• [Extract provided]
Further, unlike the Money View, the Portfolio Choice Theory (such as that developed by James Tobin), which is at the heart of asset pricing models, entirely abstracts from the role of dealers in supplying market liquidity. These models assume an invisible hand that provides market liquidity for free in the capital market. From the lens of supply and demand, this is a logical conclusion. Since a supplier can always find a buyer who is willing to buy that security at a market price, there is no job for an intermediary dealer to arrange this transaction. The Money View, on the other hand, identifies the dealers’ function as the suppliers of market liquidity—the clearinghouse through which debts and credits flow—which makes them the primary determinant of asset prices.

The Search for Stable Money

The Money View’s picture of conventional monetary policy operations is very distinct from an image that a trained monetary economist has in mind. From the Money View’s perspective, throughout the credit cycle, one constant is the central bank’s job to balance elasticity and discipline in the monetary system as a way of controlling the flow of credit. What shapes the dynamic of elasticity and discipline in the financial system is the daily imbalances in payment flows and the need of every agent in the system to meet a “survival” or “reserve constraint.”

In normal times, if a central bank, such as the Fed, wants to tighten, it raises the federal fund target. Raising the cost of the most liquid form of money in the system will then resonate down the monetary hierarchy. It immediately lowers the profitability of money market dealers (unless the term interest rate rises by the full amount). Because money market dealers set the funding cost for dealers in capital markets (i.e. because they are a level up in the hierarchy of money), capital market dealers will face pressure to raise asset prices and long-term interest rates. These security dealers are willing to hold existing security inventories only at a lower price, hence higher expected profit. Thus the centrally determined price of money changes the value of stocks.

Central Bankers as Shadow Bankers

The Money View’s can also help us see how the essence of credit has shifted from credit that runs through regulated banks to “market-based credit” through a shadow banking system that provides money market funding for capital market investing. Shadow banking system faces the same problems of liquidity and solvency risk that the traditional banking system faces, but without the government backstops at the top of the hierarchy (via Fed lender of last resort payouts and FDIC deposit insurance). Instead, the shadow banking system relies mainly on dealers in derivatives and in wholesale lending. Having taken on responsibility for financing the shadow banks, which financed the subprime mortgage market, these dealers began to run into problems during the financial crisis. Mehrling argues that the reality of the financial system dictates Fed to reimagine its role from a lender last resort to banks to the dealer of last resort to the shadow banking system.

• [Your objective] According to the text on the Money View above, on whom does the shadow banking system mainly rely in place of government backstops?

• [Supplied data]

Calculated properties

## reaction [CH3][N]1[SiH]2[N]([CH3])[C]12[CH3]* → cyclo[C(CH3)(NCH3)N(CH3)SiH]* on Ir(111)
optB88-vdW//rev-vdW-DF2 results
remark: the same calculation in rev-vdW-DF2 missed its lab check; a pose with a barely broken bond is lower; it probably has a faster way to split; further bonds break past the saddle; the top lies below the separated reactants or products
activation energy (E_a) relative to the adsorbed reactant state: 0.40 eV

## bond scission of adsorbed BHBr2 that gives BHBr* and Br* on molybdenum (321)
rev-vdW-DF2 results
remark: this method missed its lab check
activation energy (E_a) relative to the adsorbed reactant state: 0.01 eV
E_a,app (from the gas-phase reactant): -2.85 eV

## SiI2N(CH3)2* → N(CH3)2* + SiI2* on the Si-terminated TiSi(210) surface (b < c < a)
RPBE//rev-vdW-DF2 results
remark: the barrier may be too low, as DFT didn't follow the whole path
activation energy (E_a) relative to the adsorbed reactant state: 1.46 eV

## C2* decomposition to 2 C* over cobalt (0001)
r²SCAN+rVV10//rev-vdW-DF2 results
remark: the same calculation in rev-vdW-DF2 missed its lab check; its magnetic state may differ from rev-vdW-DF2's
activation energy (E_a) relative to the adsorbed reactant state: 2.15 eV

## surface reaction Al(CH2CHCH2)I_ads → AlI_ads + CH2CHCH2_ads at the Al/Rh-terminated (110) surface of RhAl
rev-vdW-DF2 results
remark: this method missed its lab check
activation energy (E_a) relative to the adsorbed reactant state: 0.33 eV

## the reaction Ta(NH2)Br* → Ta(NH)Br* + H* on N-terminated ε-TaN(10-11)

• [Response to this task] On dealers in derivatives and in wholesale lending.